Prevent lambda from becoming stuck at 1.0

Closed this issue 4 years ago · 1 comments

rickstaa commented 4 years ago

The lambda Lagrange multiplier seems to get stuck at 1.0 sometimes.

Solution

This problem seems to be fixed if we use log_lambda in the lambda_loss function instead of lambda.

Use lambda

Use log_lambda

Testing 3

Let's perform some last quick tests to see if the behaviour changes if we:

Start with lambda on 1.0.
- Causes the problem of lambda being stuck to occur more often when lambda is used in the lambda loss. This is not the case when we use log_lambda in the actor loss.
Let's check what the lambda does if we don't clip it to be below 1.0. We have to clip between 0.0 otherwise we get the problem that log_lambda becomes -inf.
- The problem goes away if the lambda is not clipped to be lower than 1.0 and lambda is used in the lambda loss (I used a range of 0.0-2.0).

Possible causes

As can be seen from the discussion on #32 this might be because log_lambda is more numerically stable. Looking at this stack exchange question](https://datascience.stackexchange.com/questions/25024/strange-behavior-with-adam-optimizer-when-training-for-too-long) the reasoning might be as follows:

Use of lambda -> Higher variance in the lambda loss -> Higher variance in the gradients -> This saturates the adam optimizer which uses a rolling geometric mean of recent gradients and squares of the gradients.
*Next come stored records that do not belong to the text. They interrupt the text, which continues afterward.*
Relaxed surfaces of IrAl4Zn2 (Cmcm)

Miller indices refer to the conventional cell with roughly a = 7.4 Å, b = 6.4 Å, c = 9.0 Å. A slab's termination, or an adsorbate's site, needn't be the most stable one. Unless it was free, the lattice is the bulk crystal's, which may come from another functional.

A (111) slab (16 Al, 4 Ir and 8 Zn atoms), relaxed in RPBE with the first 12 atoms held:
28
Lattice="5.0103 0 0 0.7303 10.2812 0 0 0 21.7994" pbc="T T F"
Al 3.255 1.129 9.503
Ir 4.151 3.601 9.683
Al 4.074 8.622 9.9
Zn 1.623 10.108 9.922
Al 5.305 5.928 10.125
Al 1.595 3.263 10.297
Al 1.955 7.74 11.503
Al 3.255 5.075 11.675
Zn 1.927 0.896 11.878
Al 4.486 2.381 11.9
Ir 4.409 7.403 12.116
Al 5.305 9.874 12.296
Al 4.305 7.426 7.32
Al 2.663 9.985 7.291
Zn 2.504 3.106 7.559
Al 5.337 4.813 7.59
Al 0.279 1.896 7.912
Ir 5.124 9.766 7.875
Zn 2.818 5.564 8.455
Zn 1.671 7.741 8.59
Zn 1.879 3.263 13.21
Zn 0.732 5.44 13.345
Ir 3.436 1.237 13.924
Al 3.27 9.108 13.887
Al 3.223 6.191 14.209
Zn 1.046 7.898 14.241
Al 0.887 1.018 14.508
Al 4.255 3.578 14.48

A (111) slab (16 Al, 4 Ir and 8 Zn atoms), relaxed in RPBE with the first 14 atoms held:
28
Lattice="5.0103 0 0 0.7303 10.2812 0 0 0 21.7994" pbc="T T F"
Al 2.663 9.985 6.041
Al 4.305 7.426 6.07
Zn 2.504 3.106 6.309
Al 5.337 4.813 6.34
Ir 5.124 9.766 6.625
Al 0.279 1.896 6.662
Zn 2.818 5.564 7.205
Zn 1.671 7.741 7.34
Al 3.255 1.129 8.253
Ir 4.151 3.601 8.433
Al 4.074 8.622 8.65
Zn 1.623 10.108 8.672
Al 5.305 5.928 8.875
Al 1.595 3.263 9.047
Al 1.919 7.743 10.236
Al 3.139 5.155 10.292
Zn 1.901 0.953 10.589
Al 4.493 2.499 10.689
Ir 4.371 7.399 10.926
Al 5.258 9.892 11.037
Zn 1.895 3.313 11.962
Zn 0.645 5.426 12.125
Al 3.239 9.124 12.617
Ir 3.411 1.253 12.652
Al 3.148 6.129 12.914
Zn 1.044 7.898 12.983
Al 0.868 1.032 13.222
Al 4.24 3.551 13.31

A (111) slab with Cl added as an adsorbate (32 Al, 1 Cl, 8 Ir and 16 Zn atoms), relaxed in RPBE with the first 28 atoms held:
57
Lattice="10.0206 0 0 0.7303 10.2812 0 0 0 21.7994" pbc="T T F"
Al 2.663 9.985 6.041
Al 7.673 9.985 6.041
Al 4.305 7.426 6.07
Al 9.316 7.426 6.07
Zn 2.504 3.106 6.309
Zn 7.514 3.106 6.309
Al 5.337 4.813 6.34
Al 10.348 4.813 6.34
Ir 5.124 9.766 6.625
Ir 10.134 9.766 6.625
Al 0.279 1.896 6.662
Al 5.29 1.896 6.662
Zn 2.818 5.564 7.205
Zn 7.828 5.564 7.205
Zn 1.671 7.741 7.34
Zn 6.681 7.741 7.34
Al 3.255 1.129 8.253
Al 8.266 1.129 8.253
Ir 4.151 3.601 8.433
Ir 9.161 3.601 8.433
Al 4.074 8.622 8.65
Al 9.084 8.622 8.65
Zn 1.623 10.108 8.672
Zn 6.633 10.108 8.672
Al 5.305 5.928 8.875
Al 10.315 5.928 8.875
Al 1.595 3.263 9.047
Al 6.605 3.263 9.047
Al 1.945 7.732 10.212
Al 6.935 7.742 10.197
Al 3.175 5.127 10.311
Al 8.136 5.141 10.316
Zn 1.916 1.002 10.588
Zn 6.918 0.958 10.573
Al 9.509 2.34 10.588
Al 4.514 2.455 10.665
Ir 4.385 7.389 10.904
Ir 9.392 7.385 10.933
Al 10.323 9.832 11.046
Al 5.29 9.873 11.037
Zn 0.736 5.341 11.757
Zn 6.948 3.297 11.989
Zn 1.966 3.302 12.179
Zn 5.707 5.448 12.171
Ir 3.454 1.225 12.644
Ir 8.454 1.214 12.618
Al 3.249 9.102 12.582
Al 8.241 9.136 12.581
Al 3.184 6.083 12.91
Al 8.078 6.328 12.862
Zn 1.091 7.787 12.964
Zn 6.002 7.945 12.973
Al 0.897 0.934 13.224
Al 5.922 1.029 13.239
Al 9.464 3.394 13.209
Al 4.37 3.51 13.299
Cl 8.88 5.108 14.767

A (111) slab with Cl added as an adsorbate (32 Al, 1 Cl, 8 Ir and 16 Zn atoms), relaxed in RPBE with the first 28 atoms held:
57
Lattice="10.0206 0 0 0.7303 10.2812 0 0 0 21.7994" pbc="T T F"
Al 2.663 9.985 6.041
Al 7.673 9.985 6.041
Al 4.305 7.426 6.07
Al 9.316 7.426 6.07
Zn 2.504 3.106 6.309
Zn 7.514 3.106 6.309
Al 5.337 4.813 6.34
Al 10.348 4.813 6.34
Ir 5.124 9.766 6.625
Ir 10.134 9.766 6.625
Al 0.279 1.896 6.662
Al 5.29 1.896 6.662
Zn 2.818 5.564 7.205
Zn 7.828 5.564 7.205
Zn 1.671 7.741 7.34
Zn 6.681 7.741 7.34
Al 3.255 1.129 8.253
Al 8.266 1.129 8.253
Ir 4.151 3.601 8.433
Ir 9.161 3.601 8.433
Al 4.074 8.622 8.65
Al 9.084 8.622 8.65
Zn 1.623 10.108 8.672
Zn 6.633 10.108 8.672
Al 5.305 5.928 8.875
Al 10.315 5.928 8.875
Al 1.595 3.263 9.047
Al 6.605 3.263 9.047
Al 1.942 7.757 10.228
Al 3.129 5.167 10.273
Al 8.149 5.18 10.272
Al 6.928 7.759 10.266
Zn 1.912 0.927 10.594
Zn 6.883 0.957 10.589
Al 4.5 2.499 10.683
Al 9.514 2.513 10.684
Ir 9.412 7.411 10.925
Ir 4.384 7.404 10.951
Al 10.189 9.928 10.952
Al 5.196 9.867 11.071
Zn 1.865 3.32 11.939
Zn 6.93 3.319 11.95
Zn 5.66 5.414 12.082
Zn 0.668 5.491 12.253
Ir 3.409 1.285 12.642
Ir 8.428 1.263 12.635
Al 8.243 9.123 12.598
Al 3.167 6.142 12.899
Al 8.165 6.13 12.89
Zn 1.132 8.053 12.907
Al 3.477 9.093 13.024
Zn 6.105 7.808 13.122
Al 0.88 0.911 13.173
Al 5.88 1.054 13.206
Al 9.272 3.535 13.32
Al 4.217 3.566 13.308
Cl 4.474 8.217 14.974

A (111) slab with Cl added as an adsorbate (32 Al, 1 Cl, 8 Ir and 16 Zn atoms), relaxed in RPBE with the first 28 atoms held:
57
Lattice="10.0206 0 0 0.7303 10.2812 0 0 0 21.7994" pbc="T T F"
Al 2.663 9.985 6.041
Al 7.673 9.985 6.041
Al 4.305 7.426 6.07
Al 9.316 7.426 6.07
Zn 2.504 3.106 6.309
Zn 7.514 3.106 6.309
Al 5.337 4.813 6.34
Al 10.348 4.813 6.34
Ir 5.124 9.766 6.625
Ir 10.134 9.766 6.625
Al 0.279 1.896 6.662
Al 5.29 1.896 6.662
Zn 2.818 5.564 7.205
Zn 7.828 5.564 7.205
Zn 1.671 7.741 7.34
Zn 6.681 7.741 7.34
Al 3.255 1.129 8.253
Al 8.266 1.129 8.253
Ir 4.151 3.601 8.433
Ir 9.161 3.601 8.433
Al 4.074 8.622 8.65
Al 9.084 8.622 8.65
Zn 1.623 10.108 8.672
Zn 6.633 10.108 8.672
Al 5.305 5.928 8.875
Al 10.315 5.928 8.875
Al 1.595 3.263 9.047
Al 6.605 3.263 9.047
Al 8.07 5.232 10.19
Al 1.908 7.751 10.229
Al 6.912 7.779 10.231
Al 3.106 5.184 10.259
Zn 1.905 0.969 10.587
Zn 6.906 1.001 10.583
Al 4.524 2.542 10.708
Al 9.509 2.557 10.721
Ir 4.36 7.402 10.93
Ir 9.376 7.407 10.909
Al 5.252 9.912 11.008
Al 10.255 9.912 10.991
Zn 1.901 3.322 11.977
Zn 7.006 3.381 12.071
Zn 5.62 5.414 12.106
Zn 0.557 5.397 12.214
Ir 3.435 1.262 12.635
Ir 8.454 1.279 12.625
Al 3.263 9.123 12.608
Al 8.258 9.153 12.588
Al 8.125 6.129 12.842
Al 3.109 6.114 12.904
Zn 1.047 7.919 12.952
Zn 6.06 7.92 12.962
Al 0.881 0.95 13.209
Al 5.907 1.048 13.209
Al 4.224 3.548 13.351
Al 9.31 3.448 13.651
Cl 9.728 3.79 15.751

A (111) slab with OH added as an adsorbate (32 Al, 1 H, 8 Ir, 1 O and 16 Zn atoms), relaxed in RPBE with the first 28 atoms held:
58
Lattice="10.0206 0 0 0.7303 10.2812 0 0 0 21.7994" pbc="T T F"
Al 2.663 9.985 6.041
Al 7.673 9.985 6.041
Al 4.305 7.426 6.07
Al 9.316 7.426 6.07
Zn 2.504 3.106 6.309
Zn 7.514 3.106 6.309
Al 5.337 4.813 6.34
Al 10.348 4.813 6.34
Ir 5.124 9.766 6.625
Ir 10.134 9.766 6.625
Al 0.279 1.896 6.662
Al 5.29 1.896 6.662
Zn 2.818 5.564 7.205
Zn 7.828 5.564 7.205
Zn 1.671 7.741 7.34
Zn 6.681 7.741 7.34
Al 3.255 1.129 8.253
Al 8.266 1.129 8.253
Ir 4.151 3.601 8.433
Ir 9.161 3.601 8.433
Al 4.074 8.622 8.65
Al 9.084 8.622 8.65
Zn 1.623 10.108 8.672
Zn 6.633 10.108 8.672
Al 5.305 5.928 8.875
Al 10.315 5.928 8.875
Al 1.595 3.263 9.047
Al 6.605 3.263 9.047
Al 1.932 7.741 10.205
Al 6.96 7.731 10.214
Al 3.118 5.139 10.308
Al 8.208 5.115 10.323
Zn 1.92 0.933 10.574
Zn 6.915 1.045 10.594
Al 4.499 2.357 10.598
Al 9.511 2.432 10.655
Ir 4.388 7.378 10.938
Ir 9.407 7.391 10.909
Al 5.335 9.829 11.071
Al 10.304 9.862 11.063
Zn 5.78 5.295 11.616
Zn 1.909 3.269 11.92
Zn 0.734 5.455 12.15
Zn 6.99 3.356 12.384
Ir 3.446 1.229 12.628
Al 3.252 9.131 12.592
Al 8.221 9.112 12.555
Ir 8.46 1.229 12.653
Al 8.214 6.084 12.909
Al 3.13 6.272 12.867
Zn 6.096 7.732 12.971
Zn 1.039 7.909 12.981
Al 0.915 1.02 13.237
Al 5.901 0.979 13.228
Al 4.414 3.457 13.18
Al 9.441 3.508 13.28
O 3.813 5.004 14.157
H 3.164 4.805 14.856

A (111) slab with OH added as an adsorbate (32 Al, 1 H, 8 Ir, 1 O and 16 Zn atoms), relaxed in RPBE with the first 28 atoms held:
58
Lattice="10.0206 0 0 0.7303 10.2812 0 0 0 21.7994" pbc="T T F"
Al 2.663 9.985 6.041
Al 7.673 9.985 6.041
Al 4.305 7.426 6.07
Al 9.316 7.426 6.07
Zn 2.504 3.106 6.309
Zn 7.514 3.106 6.309
Al 5.337 4.813 6.34
Al 10.348 4.813 6.34
Ir 5.124 9.766 6.625
Ir 10.134 9.766 6.625
Al 0.279 1.896 6.662
Al 5.29 1.896 6.662
Zn 2.818 5.564 7.205
Zn 7.828 5.564 7.205
Zn 1.671 7.741 7.34
Zn 6.681 7.741 7.34
Al 3.255 1.129 8.253
Al 8.266 1.129 8.253
Ir 4.151 3.601 8.433
Ir 9.161 3.601 8.433
Al 4.074 8.622 8.65
Al 9.084 8.622 8.65
Zn 1.623 10.108 8.672
Zn 6.633 10.108 8.672
Al 5.305 5.928 8.875
Al 10.315 5.928 8.875
Al 1.595 3.263 9.047
Al 6.605 3.263 9.047
Al 3.117 5.175 10.25
Al 1.939 7.763 10.23
Al 8.145 5.184 10.273
Al 6.923 7.765 10.288
Zn 1.9 0.936 10.597
Zn 6.883 0.957 10.587
Al 4.496 2.492 10.677
Al 9.514 2.528 10.691
Ir 4.381 7.402 10.943
Ir 9.409 7.415 10.93
Al 10.18 9.933 10.946
Al 5.172 9.875 11.05
Zn 6.918 3.329 11.943
Zn 1.865 3.335 11.952
Zn 5.655 5.434 12.118
Zn 0.638 5.495 12.268
Ir 3.402 1.287 12.644
Ir 8.425 1.268 12.633
Al 8.245 9.126 12.603
Al 3.14 6.111 12.86
Al 8.149 6.154 12.893
Zn 1.149 8.07 12.903
Al 3.519 9.08 13.054
Al 0.879 0.878 13.17
Al 5.877 1.055 13.185
Zn 6.103 7.832 13.167
Al 9.257 3.536 13.324
Al 4.225 3.56 13.304
O 4.491 8.307 14.442
H 4.698 8.887 15.192

A (111) slab (32 Al, 8 Ir and 16 Zn atoms), relaxed in RPBE with the first 28 atoms held:
56
Lattice="10.0206 0 0 0.7303 10.2812 0 0 0 21.7994" pbc="T T F"
Al 2.663 9.985 6.041
Al 7.673 9.985 6.041
Al 4.305 7.426 6.07
Al 9.316 7.426 6.07
Zn 2.504 3.106 6.309
Zn 7.514 3.106 6.309
Al 5.337 4.813 6.34
Al 10.348 4.813 6.34
Ir 5.124 9.766 6.625
Ir 10.134 9.766 6.625
Al 0.279 1.896 6.662
Al 5.29 1.896 6.662
Zn 2.818 5.564 7.205
Zn 7.828 5.564 7.205
Zn 1.671 7.741 7.34
Zn 6.681 7.741 7.34
Al 3.255 1.129 8.253
Al 8.266 1.129 8.253
Ir 4.151 3.601 8.433
Ir 9.161 3.601 8.433
Al 4.074 8.622 8.65
Al 9.084 8.622 8.65
Zn 1.623 10.108 8.672
Zn 6.633 10.108 8.672
Al 5.305 5.928 8.875
Al 10.315 5.928 8.875
Al 1.595 3.263 9.047
Al 6.605 3.263 9.047
Al 1.917 7.746 10.226
Al 6.927 7.747 10.226
Al 3.126 5.167 10.275
Al 8.137 5.168 10.274
Zn 1.903 0.958 10.581
Zn 6.912 0.959 10.581
Al 4.498 2.496 10.682
Al 9.508 2.496 10.682
Ir 4.371 7.4 10.929
Ir 9.381 7.4 10.929
Al 5.258 9.891 11.032
Al 10.267 9.891 11.032
Zn 1.89 3.314 11.948
Zn 6.903 3.315 11.95
Zn 0.64 5.429 12.135
Zn 5.649 5.427 12.133
Ir 3.411 1.258 12.643
Ir 8.421 1.259 12.642
Al 3.239 9.131 12.606
Al 8.247 9.132 12.605
Al 3.14 6.126 12.906
Al 8.151 6.125 12.906
Zn 1.053 7.9 12.977
Zn 6.063 7.896 12.976
Al 0.866 1.031 13.216
Al 5.876 1.033 13.217
Al 9.24 3.55 13.312
Al 4.226 3.55 13.311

The problem is caused by the fact that we both use lambda in the loss_function but also clamp lambda using torch.clamp. This causes the gradients outside the accepted range (in our case 0-1.0 to become zero. This means that when the log_lambda becomes bigger than 0.0 the gradients vanish. As a result the lambda_loss does not influence the log_lambda anymore. The optimizer therefore has no way to optimize the log_lambda and related lambda also see this pytorch issue.

Figure taken from this pytorch forum post.

Conclusion

@panweihit Based on my debugging session explanation 2 seems to be the most prominent. If we look at the gradients they indeed become 0.0 when log_lambda becomes bigger than 0.0. I therefore think it is wise to use log_lambda instead of the in the paper defined lambda (see eq 14 of Han et al 2020). While doing this, we have to specify the reason why the used format is different from the paper.

Answer 1 · 2021-02-16T15:58:36.000Z

Fixed in v0.5.0.